Born Vincent Montana, Jr. in South Philadelphia on February 12, 1928, Vince Montana was a jazz musician turned session musician who later gained renown as a member of Philadelphia International’s MFSB session group and also founder of the Salsoul Orchestra. His talents extended from playing percussion, orchestra bells and chimes, tympani, and marimba to arranging and conduction, and writing songs. Recognized early, his talents led to stints playing percussion and vibraphone in Las Vegas and, back in Philly, as part of the band on the Mike Douglas Show. He turned to studio work, where he was behind the Philly TV-made idols like Frankie Avalon and Fabian.

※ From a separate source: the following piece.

First-principles data

Crystal & Space group & Case & Method & DOS near E_F (about ±0.4 eV) [states/eV per atom] \\
\hline
Sn12Au11PtSb12 & #146 & - & HSE06 & 0.412 \\
TiNb2Ta3C6 & #1 & neutral V_{Ta} (site 2 of 3), simulation box of 24 atoms & HSE06 & 0.217 \\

He then became a studio musician for the growing R&B scene in Philly. His early work in Philadelphia R&B energized the sessions for Jamie/Guyden affiliated labels and one of his first credits as Vince Montana and His Orchestra was the instrumental versions of The Sherrys’ Guyden record, “That Boy of Mine” b/w “Monk, Monk, Monkey” (Guyden 2093), a dance record that anticipated his disco-era renown creating disco dance music.  

His work with MFSB was anticipated as one of the first-call session musicians who were Arctic regulars along with guitarist Bobby Eli, bassist Ronnie Baker, and drummer Earl Young. Arctic sessions included the Volcanos’ “(It’s Against) The Laws Of Love,” the Rotations’ “(Put A Dime On) D-9” and “(Put A Nickel On) D-9,” which later morphed into Barbara Mason’s “Bobby, Is My Baby.”

Vince Montana played on innumerable Jamie/Guyden other sessions, as well, among them, the Cliff Nobles hit instrumental "The Horse" in 1968.

More recently, Montana worked with Masters at Work and on the Pet Shop Boys’ “New York City Boy.”